Reliability Is Becoming a Market Requirement
This shift isn't only technical — it's showing up in how power purchase agreements (PPAs) get structured.
The traditional solar PPA is "pay-as-produced": the buyer agrees to purchase whatever the project generates, whenever it generates it, with weather-driven shortfalls treated as ordinary risk the buyer absorbs. It's simple, and it's been the default for utility-scale solar for years. But it puts all the timing risk on the buyer — which is fine if the buyer just wants renewable energy credits, and much less fine if the buyer needs power to actually be there during the evening peak of a heatwave.
That's pushing more sophisticated offtakers — increasingly data centers and large industrial buyers — toward "shaped" or baseload-style PPAs, where the seller commits to delivering a defined amount of power on a defined schedule, not just whatever the sun happens to produce. Meeting that commitment usually means pairing solar with enough storage to smooth out exactly the kind of afternoon-to-evening gap that heatwaves make worse. The risk of a hot, low-output day shifts from the buyer's side of the contract to the seller's — and the seller typically can't manage that risk without real storage capacity and real thermal engineering behind it.

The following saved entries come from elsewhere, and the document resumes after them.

Relaxed structures from a DFT study of an O vacancy near the interface of amorphous Al2O3 on amorphous InGa3Zn2O8

They can include metastable forms and reference structures, such as a clean host or a free molecule. Learned potentials proposed many of the starting structures, and made any amorphous part.

A reaction's end (Al52Ga30HIn10O157Zn20, charge +1), relaxed in HSE06:
270
Lattice="11 0 0 0 11 0 0 0 25.3497" pbc="T T T"
Ga 8.36 3.883 0.21
O 7.85 9.344 0.216
O 0.281 9.878 0.271
In 2.537 3.883 0.383
Zn 7.469 0.272 0.645
Zn 3.598 0.665 0.665
O 5.606 7.185 0.738
Ga 5.545 5.226 0.944
Ga 9.575 9.064 0.905
Ga 3.43 7.31 1
O 3.686 5.443 1.135
O 8.921 5.445 1.142
O 5.797 3.164 1.204
In 10.938 6.165 1.177
O 1.5 7.686 1.188
O 9.015 2.812 1.576
Zn 10.963 2.869 1.63
O 0.376 0.978 1.704
O 2.967 2.296 1.669
O 3.301 10.12 1.771
Zn 1.463 9.667 1.865
O 8.994 10.49 2.137
O 6.299 0.334 2.193
O 0.715 4.502 2.342
O 9.87 7.756 2.302
Ga 6.058 2.075 2.62
O 5.988 5.489 2.787
Zn 8.285 6.358 2.768
O 3.918 7.796 2.784
Ga 10.313 0.359 3.07
O 7.258 7.965 3.113
Zn 8.735 3.594 3.262
Ga 5.615 7.268 3.309
Ga 2.817 1.986 3.444
Ga 3.864 9.871 3.484
In 7.308 9.977 3.451
O 0.395 9.822 3.579
O 4.647 2.494 3.862
Zn 4.756 4.532 3.872
Ga 10.693 8.093 3.914
O 7.281 2.422 3.963
O 0.948 6.755 4.037
Ga 1.272 4.832 4.053
O 2.865 0.344 4.168
O 10.006 1.772 4.223
O 8.716 5.171 4.302
Zn 2.831 7.145 4.37
O 5.447 9.764 4.394
O 1.74 2.94 4.557
O 3.102 5.19 4.667
O 8.59 10.639 4.98
O 3.016 8.923 5.082
Zn 1.603 10.288 5.121
Ga 8.314 1.477 5.225
O 5.189 7.216 5.164
Ga 5.462 2.388 5.573
O 5.855 4.22 5.588
O 9.98 8.018 5.589
Zn 10.799 2.834 5.738
O 0.526 4.683 5.803
Ga 4.715 8.866 5.99
In 7.827 4.692 6.127
O 6.671 1.17 6.204
Zn 10.878 6.405 6.344
O 8.891 2.849 6.404
Zn 4.923 5.855 6.415
In 2.449 3.87 6.486
O 4.022 2.433 6.748
In 9.111 9.568 6.712
O 0.583 10.297 6.718
O 4.689 10.4 7.079
O 7.12 9.03 7.292
O 0.972 2.515 7.434
O 9.161 5.843 7.393
O 1.326 7.085 7.44
H 8.676 6.673 7.468
Ga 6.502 10.785 7.512
Zn 1.473 0.656 7.719
O 3.6 5.143 7.707
O 6.387 5.728 7.797
O 4.31 7.973 7.79
Ga 0.861 8.771 7.809
O 8.612 0.218 8.098
Ga 4.413 1.81 8.423
In 7.771 2.5 8.539
O 10.108 8.816 8.453
Zn 2.841 6.817 8.682
Ga 3.934 9.721 8.697
O 3.082 0.664 8.843
O 6.026 1.049 8.831
Ga 5.122 4.816 8.871
In 6.202 7.716 8.873
O 2.114 9.36 8.967
Ga 0.348 2.785 9.196
Zn 9.115 5.266 9.355
O 9.657 3.387 9.545
O 0.18 0.898 9.622
O 4.486 3.233 9.637
Ga 9.466 0.054 9.774
O 5.503 9.566 9.753
O 1.635 3.942 9.852
O 7.964 7.06 9.875
O 4.912 6.254 9.986
Ga 9.582 7.978 10.003
Zn 1.863 0.014 10.315
O 10.425 6.394 10.284
O 8.177 1.125 10.604
Zn 6.25 0.214 10.651
O 2.366 6.9 10.749
Ga 3.075 3.28 10.853
O 9.717 9.564 10.987
In 0.899 5.391 11.278
O 2.949 9.847 11.357
O 2.391 1.701 11.495
In 9.171 2.646 11.719
Ga 4.253 6.433 11.726
Zn 7.681 6.333 11.785
O 3.497 4.645 12.036
Ga 2.192 8.352 11.98
O 5.277 1.068 12.1
O 10.981 3.603 12.092
O 8.163 4.501 12.113
O 5.948 7.032 12.334
Zn 3.648 0.179 12.564
O 10.276 1.086 12.826
Ga 1.058 1.516 12.826
O 8.412 7.908 12.895
Ga 9.799 9.139 12.858
O 0.573 8.329 12.97
O 3.436 7.508 13.076
O 0.734 5.661 13.343
Ga 6.178 1.897 13.434
O 1.949 0.044 13.544
Ga 6.652 8.298 13.521
O 8.023 2.151 13.622
O 5.987 3.71 13.669
Al 7.822 4.125 13.824
Zn 4.115 4.18 13.781
O 6.53 10.089 13.788
Al 0.165 4.086 13.878
O 1.378 2.795 14.039
Al 0.72 7.097 14.299
O 9.7 10.047 14.444
Ga 9.432 0.972 14.591
O 9.527 4.061 14.585
O 7.492 5.648 14.772
Al 3.735 7.536 14.899
O 4.194 5.736 15.039
O 5.518 1.401 15.139
O 5.774 7.641 15.099
O 3.4 9.343 15.134
Al 2.033 10.496 15.189
O 2.08 6.856 15.34
O 10.318 7.312 15.302
Al 6.468 10.877 15.336
O 3.307 3.463 15.523
Al 5.879 5.818 15.627
Al 8.766 6.521 15.735
Al 1.504 2.538 15.822
O 0.832 4.315 15.85
O 8.066 0.407 15.91
O 10.553 1.938 15.865
Al 2.532 5.16 15.869
Al 9.967 9.019 15.947
O 0.693 9.674 16.049
O 2.324 0.986 16.064
O 8.292 8.247 16.101
Al 4.807 2.734 16.187
Al 9.845 3.592 16.377
O 5.853 4.155 16.478
O 5.768 9.825 16.537
Al 6.627 8.24 16.745
Al 4.105 9.387 16.778
O 9.035 5.208 16.924
O 8.153 2.899 16.959
O 4.085 7.665 17.012
O 6.742 6.399 17.169
Al 7.372 4.446 17.361
Al 8.038 1.238 17.481
O 2.633 5.316 17.613
O 4.381 1.977 17.679
O 2.934 10.225 17.659
O 1.617 2.6 17.771
Al 1.186 9.645 17.784
Al 2.755 1.057 17.925
Al 2.917 6.989 18.149
O 10.266 9.143 18.114
O 10.403 3.502 18.19
O 1.47 7.982 18.248
O 6.616 0.639 18.336
Al 1.268 4.358 18.361
O 9.446 0.848 18.477
Al 0.005 1.836 18.536
O 6.916 8.552 18.475
O 0.972 0.243 18.584
O 0.203 5.755 18.603
Al 7.33 6.852 18.935
Al 9.545 5.085 18.953
Al 10.827 7.462 18.966
O 7.588 4.807 19.081
O 9.075 6.887 19.081
Al 5.22 1.574 19.218
Al 9.547 10.283 19.341
Al 6.461 10.081 19.396
O 4.797 9.377 19.634
O 3.479 0.959 19.675
O 3.546 6.811 19.768
O 6.048 2.929 20.135
O 1.978 4.261 20.072
O 6.046 6.458 20.099
O 0.562 1.922 20.247
O 8.054 10.105 20.218
Al 1.072 0.173 20.475
Al 6.23 4.716 20.526
O 5.802 0.48 20.625
Al 4.988 7.854 20.623
O 2.184 9.759 20.594
O 9.864 4.715 20.672
O 0.262 7.514 20.685
Al 3.859 10.488 20.667
Al 3.031 5.513 20.822
O 10.526 10.347 20.77
Al 1.404 3.045 21.242
O 4.454 4.614 21.399
Al 6.662 1.832 21.475
Al 0.126 5.836 21.526
Al 1.81 8.16 21.526
O 6.327 8.628 21.586
O 1.881 6.264 21.919
O 3.674 8.2 21.88
Al 7.701 9.586 21.877
O 8.338 2.352 21.967
O 7.267 4.881 22.033
Al 8.956 4.223 22.14
O 1.091 0.417 22.272
O 2.772 2.453 22.255
O 0.502 3.995 22.381
O 4.003 10.935 22.474
Al 10.714 10.179 22.581
Al 4.223 3.385 22.652
O 9.184 9.056 22.705
O 7.201 0.101 22.849
O 5.708 2.448 22.843
O 9.862 6.028 22.766
Al 2.569 0.822 23.032
O 0.904 8.835 23.035
Al 6.646 5.762 23.443
Al 8.533 1.367 23.452
O 5.083 6.405 23.459
Al 9.316 7.473 23.527
Al 4.278 7.918 23.481
Al 5.467 10.802 23.5
O 10.029 0.472 23.869
O 9.327 3.756 23.933
Al 0.091 3.955 24.049
O 7.651 7.106 24.029
O 5.452 9.145 24.137
O 4.115 3.47 24.415
O 2.167 0.533 24.687
O 2.957 8.018 24.65
Al 5.769 2.585 24.761
O 6.688 4.573 24.826
Al 1.128 8.383 24.771
O 5.199 0.844 24.905
O 7.587 1.914 24.858
O 0.586 2.584 25.045
O 0.973 5.134 24.998
O 10.334 7.695 24.971
Al 6.633 8.176 25.048
Al 0.453 0.737 25.196

Relaxed structures: Fm-3m Pd(111) on F-43m CuI(110)

15 cells of Pd(111) on 4 of CuI(110), with [10-1] along [1-10]; the film is strained by +2.4% and +0.3% in the plane and −1.1% along its normal. The learned potential PET-MAD placed the film on the substrate, for up to three pairs of terminations. DFT then relaxed up to 6 Å on each side of the interface, with the rest of the substrate held and the rest of the film rigid, and the same atoms of each slab alone.

The interface (Cu36I36Pd90), relaxed in r2SCAN+rVV10:
162
Lattice="-8.4643 0 0 -4.2321 -11.9703 0 0 0 44.8" pbc="T T F"
I -10.597 -10.539 7.289
I -6.365 -10.539 7.289
I -6.365 -4.554 7.289
I -2.132 -4.554 7.289
Cu -8.482 -11.303 8.481
Cu -4.25 -11.303 8.481
Cu -8.482 -5.318 8.481
Cu -4.25 -5.318 8.481
Cu -10.559 -9.253 9.472
Cu -6.327 -9.253 9.472
Cu -6.327 -3.268 9.472
Cu -2.095 -3.268 9.472
I -8.451 -7.624 9.604
I -4.219 -7.624 9.604
I -8.451 -1.639 9.604
I -4.219 -1.639 9.604
Cu -8.458 -6.029 11.605
Cu -4.226 -6.029 11.605
Cu -8.458 -0.044 11.605
Cu -4.226 -0.044 11.605
I -10.576 -10.522 11.727
I -6.344 -10.522 11.727
I -6.344 -4.537 11.727
I -2.112 -4.537 11.727
Cu -10.58 -8.978 13.801
Cu -6.348 -8.978 13.801
I -8.464 -7.481 13.801
I -4.232 -7.481 13.801
Cu -6.348 -2.993 13.801
Cu -2.116 -2.993 13.801
I -8.464 -1.496 13.801
I -4.232 -1.496 13.801
I -10.58 -10.474 15.917
I -6.348 -10.474 15.917
Cu -8.464 -5.985 15.917
Cu -4.232 -5.985 15.917
I -6.348 -4.489 15.917
I -2.116 -4.489 15.917
Cu -4.232 0 15.917
Cu 0 0 15.917
Cu -10.58 -8.978 18.033
Cu -6.348 -8.978 18.033
I -8.464 -7.481 18.033
I -4.232 -7.481 18.033
Cu -6.348 -2.993 18.033
Cu -2.116 -2.993 18.033
I -8.464 -1.496 18.033
I -4.232 -1.496 18.033
I -2.118 -4.572 20.045
Cu -12.65 -11.924 20.125
Cu -8.525 -11.921 20.119
I -6.355 -10.478 20.147
I -10.588 -10.431 20.151
Cu -8.418 -5.997 20.155
Cu -4.285 -5.992 20.151
I -6.353 -4.455 20.183
Cu -2.112 -2.931 21.939
Cu -6.365 -8.639 21.973
I -8.638 -7.533 22.198
I -4.087 -7.541 22.19
I -8.495 -1.508 22.237
I -4.203 -1.516 22.217
Cu -6.348 -2.985 22.371
I -10.556 -11.012 23.925
I -6.364 -10.043 24.215
I -6.372 -4.784 24.219
I -2.152 -4.185 24.244
Cu -10.629 -8.583 24.444
Cu -9.247 -6.567 24.481
Cu -3.541 -6.568 24.482
Cu -3.567 -0.359 24.459
Cu -0.776 -0.409 24.467
Pd -6.396 -8.2 26.386
Pd -9.178 -3.363 26.443
Pd -6.397 -3.37 26.436
Pd -3.608 -3.367 26.439
Pd -5.009 -1.018 26.448
Pd -10.632 -10.596 26.471
Pd -7.83 -10.613 26.466
Pd -4.964 -10.624 26.458
Pd -9.174 -8.215 26.487
Pd -3.615 -8.218 26.486
Pd -7.804 -5.81 26.461
Pd -4.986 -5.813 26.455
Pd -2.159 -5.847 26.521
Pd -7.784 -1.019 26.454
Pd -2.169 -1.047 26.49
Pd -9.215 -9.847 28.705
Pd -6.393 -9.832 28.695
Pd -3.572 -9.848 28.699
Pd -10.627 -7.45 28.699
Pd -7.788 -7.438 28.686
Pd -4.994 -7.437 28.686
Pd -9.207 -5.051 28.709
Pd -3.581 -5.05 28.708
Pd -6.391 -5.04 28.706
Pd -7.809 -2.659 28.669
Pd -4.976 -2.658 28.67
Pd -2.163 -2.671 28.709
Pd -6.391 -0.269 28.707
Pd -3.579 -0.265 28.704
Pd -0.743 -0.264 28.702
Pd -12.036 -11.467 30.909
Pd -9.215 -11.467 30.911
Pd -6.392 -11.466 30.902
Pd -10.626 -9.073 30.904
Pd -7.802 -9.069 30.908
Pd -4.984 -9.069 30.906
Pd -9.211 -6.681 30.908
Pd -6.393 -6.673 30.908
Pd -3.572 -6.681 30.908
Pd -7.804 -4.275 30.906
Pd -4.982 -4.277 30.907
Pd -2.159 -4.288 30.91
Pd -6.395 -1.897 30.897
Pd -3.575 -1.893 30.908
Pd -0.748 -1.891 30.908
Pd -10.626 -10.676 33.112
Pd -7.805 -10.676 33.112
Pd -4.983 -10.676 33.112
Pd -9.215 -8.282 33.112
Pd -6.394 -8.282 33.112
Pd -3.572 -8.282 33.112
Pd -7.805 -5.888 33.112
Pd -4.983 -5.888 33.112
Pd -2.162 -5.888 33.112
Pd -9.215 -3.494 33.112
Pd -6.394 -3.494 33.112
Pd -3.572 -3.494 33.112
Pd -7.805 -1.1 33.112
Pd -4.983 -1.1 33.112
Pd -2.162 -1.1 33.112
Pd -9.214 -9.89 35.309
Pd -6.393 -9.89 35.309
Pd -3.572 -9.89 35.309
Pd -10.625 -7.496 35.309
Pd -7.804 -7.496 35.309
Pd -4.982 -7.496 35.309
Pd -9.214 -5.102 35.309
Pd -6.393 -5.102 35.309
Pd -3.572 -5.102 35.309
Pd -7.804 -2.708 35.309
Pd -4.982 -2.708 35.309
Pd -2.161 -2.708 35.309
Pd -6.393 -0.314 35.309
Pd -3.572 -0.314 35.309
Pd -0.75 -0.314 35.309
Pd -12.034 -11.492 37.534
Pd -9.213 -11.492 37.534
Pd -6.391 -11.492 37.534
Pd -10.624 -9.098 37.534
Pd -7.802 -9.098 37.534
Pd -4.981 -9.098 37.534
Pd -9.213 -6.704 37.534
Pd -6.391 -6.704 37.534
Pd -3.57 -6.704 37.534
Pd -7.802 -4.31 37.534
Pd -4.981 -4.31 37.534
Pd -2.159 -4.31 37.534
Pd -6.392 -1.916 37.534
Pd -3.57 -1.916 37.534
Pd -0.749 -1.916 37.534

The strained slab of Fm-3m Pd(111) alone (Pd90), relaxed in r2SCAN+rVV10:
90
Lattice="-8.4643 0 0 -4.2321 -11.9703 0 0 0 25.6" pbc="T T F"
Pd -10.622 -10.599 7.284
Pd -7.802 -10.598 7.286
Pd -4.982 -10.597 7.285
Pd -9.211 -8.203 7.284
Pd -6.391 -8.203 7.283
Pd -3.569 -8.205 7.283
Pd -7.801 -5.81 7.283
Pd -4.979 -5.811 7.283
Pd -2.158 -5.81 7.283
Pd -9.213 -3.416 7.282
Pd -6.392 -3.416 7.283
Pd -3.571 -3.419 7.281
Pd -7.804 -1.02 7.284
Pd -4.98 -1.025 7.287
Pd -2.161 -1.023 7.284
Pd -9.217 -9.834 9.509
Pd -6.396 -9.832 9.509
Pd -3.574 -9.833 9.508
Pd -10.628 -7.439 9.508
Pd -7.805 -7.44 9.508
Pd -4.984 -7.439 9.508
Pd -9.217 -5.046 9.507
Pd -6.395 -5.046 9.508
Pd -3.575 -5.046 9.508
Pd -7.807 -2.652 9.507
Pd -4.985 -2.651 9.506
Pd -2.165 -2.653 9.506
Pd -6.397 -0.258 9.509
Pd -3.573 -0.257 9.509
Pd -0.753 -0.258 9.508
Pd -12.04 -11.463 11.702
Pd -9.218 -11.463 11.703
Pd -6.397 -11.462 11.702
Pd -10.63 -9.068 11.702
Pd -7.809 -9.067 11.703
Pd -4.986 -9.067 11.702
Pd -9.219 -6.674 11.702
Pd -6.397 -6.674 11.702
Pd -3.575 -6.673 11.702
Pd -7.807 -4.28 11.701
Pd -4.987 -4.279 11.702
Pd -2.164 -4.28 11.701
Pd -6.397 -1.886 11.701
Pd -3.575 -1.887 11.701
Pd -0.754 -1.886 11.701
Pd -10.629 -10.692 13.898
Pd -7.807 -10.692 13.898
Pd -4.986 -10.692 13.898
Pd -9.218 -8.298 13.898
Pd -6.396 -8.298 13.898
Pd -3.575 -8.298 13.898
Pd -7.807 -5.904 13.898
Pd -4.986 -5.904 13.898
Pd -2.164 -5.904 13.898
Pd -9.218 -3.51 13.898
Pd -6.396 -3.51 13.898
Pd -3.575 -3.51 13.898
Pd -7.807 -1.116 13.898
Pd -4.986 -1.116 13.898
Pd -2.164 -1.116 13.898
Pd -9.217 -9.906 16.095
Pd -6.396 -9.906 16.095
Pd -3.574 -9.906 16.095
Pd -10.628 -7.512 16.095
Pd -7.806 -7.512 16.095
Pd -4.985 -7.512 16.095
Pd -9.217 -5.118 16.095
Pd -6.396 -5.118 16.095
Pd -3.574 -5.118 16.095
Pd -7.806 -2.724 16.095
Pd -4.985 -2.724 16.095
Pd -2.163 -2.724 16.095
Pd -6.396 -0.33 16.095
Pd -3.574 -0.33 16.095
Pd -0.753 -0.33 16.095
Pd -12.037 -11.508 18.32
Pd -9.215 -11.508 18.32
Pd -6.394 -11.508 18.32
Pd -10.626 -9.114 18.32
Pd -7.805 -9.114 18.32
Pd -4.983 -9.114 18.32
Pd -9.215 -6.72 18.32
Pd -6.394 -6.72 18.32
Pd -3.573 -6.72 18.32
Pd -7.805 -4.326 18.32
Pd -4.983 -4.326 18.32
Pd -2.162 -4.326 18.32
Pd -6.394 -1.932 18.32
Pd -3.573 -1.932 18.32
Pd -0.751 -1.932 18.32
Relaxed structures from a DFT study of an SnS-type monolayer of GeSe; at -2% strain along the zigzag axis with the other axis held

They can include metastable forms, forms that only their symmetry keeps from distorting, and reference structures, such as a clean host or a free molecule. Many lattices were held, and may come from another functional.

A free-standing sheet (2 Ge and 2 Se atoms), relaxed in r2SCAN+rVV10:
4
Lattice="4.6158 0 0 0 3.6969 0 0 0 17" pbc="T T F"
Se 0.21 0 7.213
Ge 2.518 1.848 7.35
Ge 0.21 0 9.65
Se 2.518 1.848 9.787

A free-standing sheet (2 Ge and 2 Se atoms), relaxed in r2SCAN+rVV10:
4
Lattice="4.6158 0 0 0 3.6969 0 0 0 17" pbc="T T F"
Ge 2.801 1.849 7.18
Se 4.542 0 7.311
Se 2.234 1.849 9.648
Ge 0.493 0 9.778

A free-standing sheet (2 Ge and 2 Se atoms), relaxed in r2SCAN+rVV10:
4
Lattice="4.6158 0 0 0 3.6969 0 0 0 17" pbc="T T F"
Ge 2.035 1.848 7.161
Se 0.255 0 7.324
Se 2.472 1.848 9.676
Ge 0.692 0 9.839

A free-standing sheet (2 Ge and 2 Se atoms), relaxed in r2SCAN+rVV10:
4
Lattice="4.6158 0 0 0 3.6969 0 0 0 17" pbc="T T F"
Se 0.21 3.615 7.221
Ge 2.518 1.931 7.343
Ge 0.21 0.082 9.657
Se 2.518 1.766 9.779

A free-standing sheet (2 Ge and 2 Se atoms), relaxed in r2SCAN+rVV10 while held at one point of the path of reversal:
4
Lattice="4.6158 0 0 0 3.6969 0 0 0 17" pbc="T T F"
Ge 2.037 1.848 7.145
Se 0.257 3.696 7.298
Se 2.471 1.849 9.66
Ge 0.69 0.001 9.814

A free-standing sheet (2 Ge and 2 Se atoms), relaxed in r2SCAN:
4
Lattice="4.7529 0 0 0 3.6779 0 0 0 17" pbc="T T F"
Se 0.216 0 7.216
Ge 2.592 1.839 7.362
Ge 0.216 0 9.638
Se 2.592 1.839 9.784

A free-standing sheet (2 Ge and 2 Se atoms), relaxed in r2SCAN:
4
Lattice="4.7529 0 0 0 3.6779 0 0 0 17" pbc="T T F"
Ge 2.911 1.839 7.167
Se 4.65 0 7.334
Se 2.274 1.839 9.625
Ge 0.535 3.677 9.791

A free-standing sheet (2 Ge and 2 Se atoms), relaxed in r2SCAN:
4
Lattice="4.7529 0 0 0 3.6779 0 0 0 17" pbc="T T F"
Ge 2.051 1.839 7.146
Se 0.279 0 7.337
Se 2.529 1.839 9.663
Ge 0.757 0 9.854

A free-standing sheet (2 Ge and 2 Se atoms), relaxed in r2SCAN:
4
Lattice="4.7529 0 0 0 3.6779 0 0 0 17" pbc="T T F"
Se 0.216 3.559 7.232
Ge 2.592 1.958 7.352
Ge 0.216 0.119 9.648
Se 2.592 1.72 9.768

A free-standing sheet (2 Ge and 2 Se atoms), relaxed in r2SCAN while held at one point of the path of reversal:
4
Lattice="4.7529 0 0 0 3.6779 0 0 0 17" pbc="T T F"
Ge 2.044 1.84 7.118
Se 0.275 0.001 7.326
Se 2.534 1.838 9.633
Ge 0.764 3.677 9.841

A free-standing sheet (2 Ge and 2 Se atoms), relaxed in PBEsol:
4
Lattice="4.0706 0 0 0 3.8644 0 0 0 17" pbc="T T F"
Se 0.069 0.001 7.193
Ge 2.337 1.931 7.35
Ge 0.301 0 9.692
Se 2.104 1.933 9.849

A free-standing sheet (2 Ge and 2 Se atoms), relaxed in PBEsol:
4
Lattice="4.0706 0 0 0 3.8644 0 0 0 17" pbc="T T F"
Se 0.185 0 7.158
Ge 2.22 1.932 7.349
Ge 0.185 0 9.651
Se 2.22 1.932 9.842

A free-standing sheet (2 Ge and 2 Se atoms), relaxed in PBEsol:
4
Lattice="4.0706 0 0 0 3.8644 0 0 0 17" pbc="T T F"
Se 0.185 3.812 7.161
Ge 2.22 1.984 7.346
Ge 0.185 0.052 9.654
Se 2.22 1.88 9.839

A free-standing sheet (2 Ge and 2 Se atoms), relaxed in PBEsol while held at one point of the path of reversal:
4
Lattice="4.0706 0 0 0 3.8644 0 0 0 17" pbc="T T F"
Se 0.185 3.816 7.181
Ge 2.219 1.981 7.367
Ge 0.187 0.047 9.674
Se 2.22 1.885 9.86

A free-standing sheet (2 Ge and 2 Se atoms), relaxed in LDA:
4
Lattice="4.0258 0 0 0 3.8344 0 0 0 17" pbc="T T F"
Se 0.072 0.001 7.2
Ge 2.306 1.916 7.352
Ge 0.294 0 9.69
Se 2.086 1.918 9.841

A free-standing sheet (2 Ge and 2 Se atoms), relaxed in LDA:
4
Lattice="4.0258 0 0 0 3.8344 0 0 0 17" pbc="T T F"
Se 0.183 0 7.168
Ge 2.196 1.917 7.35
Ge 0.183 0 9.65
Se 2.196 1.917 9.832

A free-standing sheet (2 Ge and 2 Se atoms), relaxed in LDA:
4
Lattice="4.0258 0 0 0 3.8344 0 0 0 17" pbc="T T F"
Se 0.183 3.782 7.17
Ge 2.196 1.969 7.347
Ge 0.183 0.052 9.653
Se 2.196 1.865 9.83

A free-standing sheet (2 Ge and 2 Se atoms), relaxed in LDA while held at one point of the path of reversal:
4
Lattice="4.0258 0 0 0 3.8344 0 0 0 17" pbc="T T F"
Se 0.183 3.786 7.191
Ge 2.194 1.967 7.368
Ge 0.184 0.047 9.674
Se 2.196 1.869 9.851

That's more than a contracting detail — it reflects a broader shift in how renewable energy gets valued, from how much a project produces to how reliably it's available when someone needs it. It isn't just a marketing phrase either; it's showing up in which contract structure, and which storage systems, a project can actually sell.
The Bigger Picture
None of this is an argument against solar and storage — quite the opposite. Extreme heat is exactly the scenario where the combination earns its keep: solar cutting midday demand, batteries carrying that surplus into the evening peak. What's changing is the yardstick. Installed capacity was the right metric for a decade defined by expansion. The next decade will be defined by something harder to measure: resilience — not how much renewable energy a project can install, but how reliably it performs when demand, weather, and electricity prices are all under pressure at the same time.
Extreme heat isn't changing the direction of the energy transition. It's changing the standards by which energy assets are designed, financed, and valued.